Autonomy Vs. Heteronomy In The Covenantal Relationship
Abraham's responses to the destruction of Sodom and Gemorrah and to the command to sacrifice Isaac provide two models of challenge and submission that must co-exist in our covenantal relationship with God.
Provided by CLAL: The National Jewish Center for Learning and Leadership, a multi-denominational think tank and resource center.
Abraham's challenge to God regarding the destruction of Sodom and Gomorrah and Abraham's submission to God's command to sacrifice Isaac provide a profound insight into the nature of the covenant.

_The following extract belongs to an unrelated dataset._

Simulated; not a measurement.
{"formula": "Sr2Cr3O8", "space_group": "P-1", "property": "relaxed structure and formation energy", "method": {"name": "r²SCAN+U (U = 1 eV on Cr)", "program": "dft", "known_error": "On oxides and halides with a U in our tests, it missed measured formation enthalpies by 0.03 eV per atom and volumes by 1% on average. Its competing phases and elements may have used one too. Put on one zero, their energies agreed within 0.13 meV per atom in nine of ten, but about one magnetic run in fifty ended in another state."}, "notes": ["A learned potential took the relaxation's first steps, and DFT finished it. No distortion of lower symmetry was looked for, except any that an order of spins or orbitals brings, so the crystal may be unstable against one.", "The hull is built from a list of measured and predicted phases of these elements, in the same method. Most of those were relaxed by a learned potential and then loosely by DFT, which in a few left the potential's cell as it was.", "The energies of the metals with a U, and of O₂, F₂ and Cl₂, each have a shift that is fitted to measured formation enthalpies.", "A label such as Cr1 counts that element's sites, in the structure's order.", "The formation energy is relative to fcc Sr (ferromagnetic in r²SCAN, unlike the real metal; the moments lower that metal by about 8 meV per Sr atom), Cr's fitted energy and O₂'s fitted energy.", "Our list of phases has no other structure of this formula, so none was compared.", "r²SCAN+U can choose the wrong magnetic order, or give one to a crystal that really has none.", "With a U, an order of the d orbitals can distort a crystal far more than it really does."], "caution": "Some of these results are doubtful; see the notes after them.", "values": {"formation_energy_eV_per_atom": -2.491, "energy_above_hull_meV_per_atom": 85, "band_gap_eV": 0.6, "gap_is_direct": false, "least_direct_gap_eV": 0.62, "density_g_per_cm3": 4.62, "volume_Å3_per_atom": 12.69, "magnetic_order": "ferromagnetic", "kind_of_order_is_decided_in_this_method": false, "net_moment_μB_per_formula_unit": 6.0, "dimensions_of_bonding": 3, "is_polar": false, "nearest_neighbours_Å": {"Cr–O": 1.8, "Sr–O": 2.41}, "neighbours": {"Sr": "6 O at 2.41 to 2.62 Å [distorted SrO₆ trigonal prism; 1 more O at 3.32 Å]", "Cr1": "6 O (2 at 1.86, 2 at 1.93 and 2 at 1.96 Å) [CrO₆ octahedron, angles 81 to 99°]", "Cr2": "6 O at 1.80 to 2.08 Å [CrO₆ octahedron, uneven bonds, angles 76 to 106°]", "O1 and O2": "2 Cr at 1.84 to 1.95 Å (102 to 105° apart) and 2 Sr at 2.41 to 2.62 Å", "O3": "3 Cr (1 at 1.96, 1 at 2.03 and 1 at 2.08 Å) and 1 Sr at 2.44 Å", "O4": "2 Cr at 1.80 and 1.97 Å (100° apart) and 1 Sr at 2.42 Å"}, "shortest_distances_of_other_pairs_Å": {"Cr–Cr": 2.88, "Sr–Cr": 3.39, "Sr–Sr": 3.58}, "lowest_mixture_of_other_formulas": [{"formula": "SrCr2O4", "space_group": "Pmmn", "share_of_atoms": 0.538, "formation_energy_eV_per_atom": -2.66, "structure_is_from": "the Materials Project"}, {"formula": "SrCrO4", "space_group": "P2_1/c", "share_of_atoms": 0.462, "formation_energy_eV_per_atom": -2.479, "structure_is_from": "the Materials Project"}], "energy_above_that_mixture_meV_per_atom": 85}, "structure": {"cell": {"a": 5.065, "b": 5.984, "c": 6.46, "alpha": 63.52, "beta": 72.38, "gamma": 89.98}, "sites": [["Sr", "2i", 0.1762, 0.7194, 0.5519], ["Cr", "1a", 0, 0, 0], ["Cr", "2i", 0.4895, 0.2609, 0.9973], ["O", "2i", 0.1106, 0.6963, 0.1743], ["O", "2i", 0.1231, 0.121, 0.1923], ["O", "2i", 0.4017, 0.0902, 0.8114], ["O", "2i", 0.4806, 0.5845, 0.796]], "relaxed_in": "r²SCAN+U (U = 1 eV on Cr)", "before_relaxation": {"source": "a guess, made by putting other elements into a known structure and scaling its cell", "space_group": "C2/m", "cell": {"a": 11.626, "b": 6.176, "c": 5.217, "beta": 109.73}, "sites": [["Sr", "4i", 0.2756, 0, 0.8341], ["Cr", "2a", 0, 0, 0], ["Cr", "4h", 0, 0.2591, 0.5], ["O", "4i", 0.0973, 0, 0.402], ["O", "4i", 0.3961, 0, 0.5374], ["O", "8j", 0.1006, 0.2216, 0.8917]]}}, "notes_on_the_results": {"notes": ["The crystal's relaxation began in space group C2/m with 13 atoms in the primitive cell, and didn't keep that symmetry.", "Through its 6 O, Sr shares edges with 2 Sr and 3 Cr, and corners with 7 Cr. Through its 6 O, Cr1 shares edges with 2 Sr and 4 Cr, and corners with 6 Sr. Through its 6 O, Cr2 shares edges with 2 Sr and 4 Cr, and corners with 4 Sr.", "The magnetic order is undecided, since the lowest states are too close to rank with confidence.", "The gap depends on the order: in r²SCAN+U and on the same k-points, another state, with opposed spins and no net moment, has a gap that is 0.16 eV wider.", "Occupations of the d shells' natural orbitals, out of 1 for each spin, with U = 1 eV on Cr: Cr1, majority 0.97, 0.96, 0.44, 0.42, 0.36 and minority 0.33, 0.31, 0.18, 0.13, 0.12; Cr2, majority 0.97, 0.95, 0.45, 0.43, 0.36 and minority 0.32, 0.30, 0.20, 0.13, 0.12.", "The electrons with a U may settle in several states, and this is the lowest that a search found in this cell. The orbitals with a U have less symmetry than the starting structure, and the atoms were free to follow.", "The band gap is indirect, from a point near k = (0.24, 0.36, −0.19) to the zone-boundary point k = (0.5, 0, 0). Both edges of the gap belong to the majority spin. The least direct gap within one spin lies at the zone-boundary point k = (0.5, 0, 0). Here k is in the reciprocal axes of the conventional cell.", "In our tests on oxides of tetravalent or pentavalent Cr, so narrow a gap in r²SCAN with a U was typically a quarter of HSE06's. So it may be several times too narrow, though the only one that we could set against measurement was too wide."]}, "run_times": {"relaxation_and_ground_state": ["The learned potential PET-OMat, first guess at the structure, which DFT may not use (13 atoms): 9 s on 4 vCPUs (AMD EPYC).", "r²SCAN+U single point, 10 runs (13 atoms): from 10 s (80 k-points, light settings) to 58 s (60 k-points, spin-polarised) on 4 vCPUs (AMD EPYC), summing to 3.7 min.", "r²SCAN+U single point, 24 runs (spin-polarised): from 7 s (26 atoms, 40 k-points, light settings) to 30 s (26 atoms, 120 k-points) on 16 vCPUs (AMD EPYC), summing to 5.7 min.", "r²SCAN+U search for the lowest filling of the orbitals, 3 runs (13 atoms, spin-polarised, light settings): from 12 s (3×3×3 k-mesh) to 2.0 min (16 k-points) on 4 vCPUs (AMD EPYC), summing to 2.8 min.", "r²SCAN+U relaxation, 4 runs (13 atoms, spin-polarised): from 23 s (120 k-points, 6 steps) to 1.8 min (120 k-points, 8 steps) on 16 vCPUs (AMD EPYC), summing to 3.3 min.", "r²SCAN+U single point with band energies, 3 runs (13 atoms, 240 k-points, spin-polarised): from 17 s (bands at 45 k-points) to 37 s (bands at 396 k-points) on 16 vCPUs (AMD EPYC), summing to 76 s.", "Together these used 3.2 vCPU-hours."]}}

In the first story, Abraham questions, argues, and convinces God to back down from an extreme position. The radical assumption underlying Abraham's protest is that God must follow a standard of justice comprehensible to Abraham. This suggests that human judgment over and against God is valid and that the human partner plays an active role in determining what is right and wrong.
Yet the same bold, challenging Abraham demonstrates absolute submission before God's terrifying command to sacrifice his son, though this surely violates his sense of justice. Only after Abraham has proven he will obey this command is a ram provided in Isaac's place. This story suggests that there is no alternative to the acceptance of God's will and that the human role in the covenant is submission.
The Torah's inclusion of both stories teaches that the Jewish way cannot be reduced to either perspective. By itself, the deeply autonomous thrust of the Sodom and Gomorrah story would lead to a Judaism in which the human conscience would eliminate anything that offended it. God, Torah, the tradition would become synonymous with whatever human beings want. Every person would decide what is right and wrong.
But reducing the Jewish way to the deeply submissive thrust of the Akedah (Binding of Isaac) would lead to a fanaticism in which no act, no matter how repugnant, could be ruled out--a mindless obedience enslaving the human being and destroying his/her dignity.
The genius of the covenantal way is that these two powerful principles, autonomy and heteronomy, are yoked together and held in creative tension. Both challenging and submitting to God and the tradition are authentic covenantal responses to the dilemmas of Jewish life. The covenantal question addressed to each generation and even each person is when to act in which way.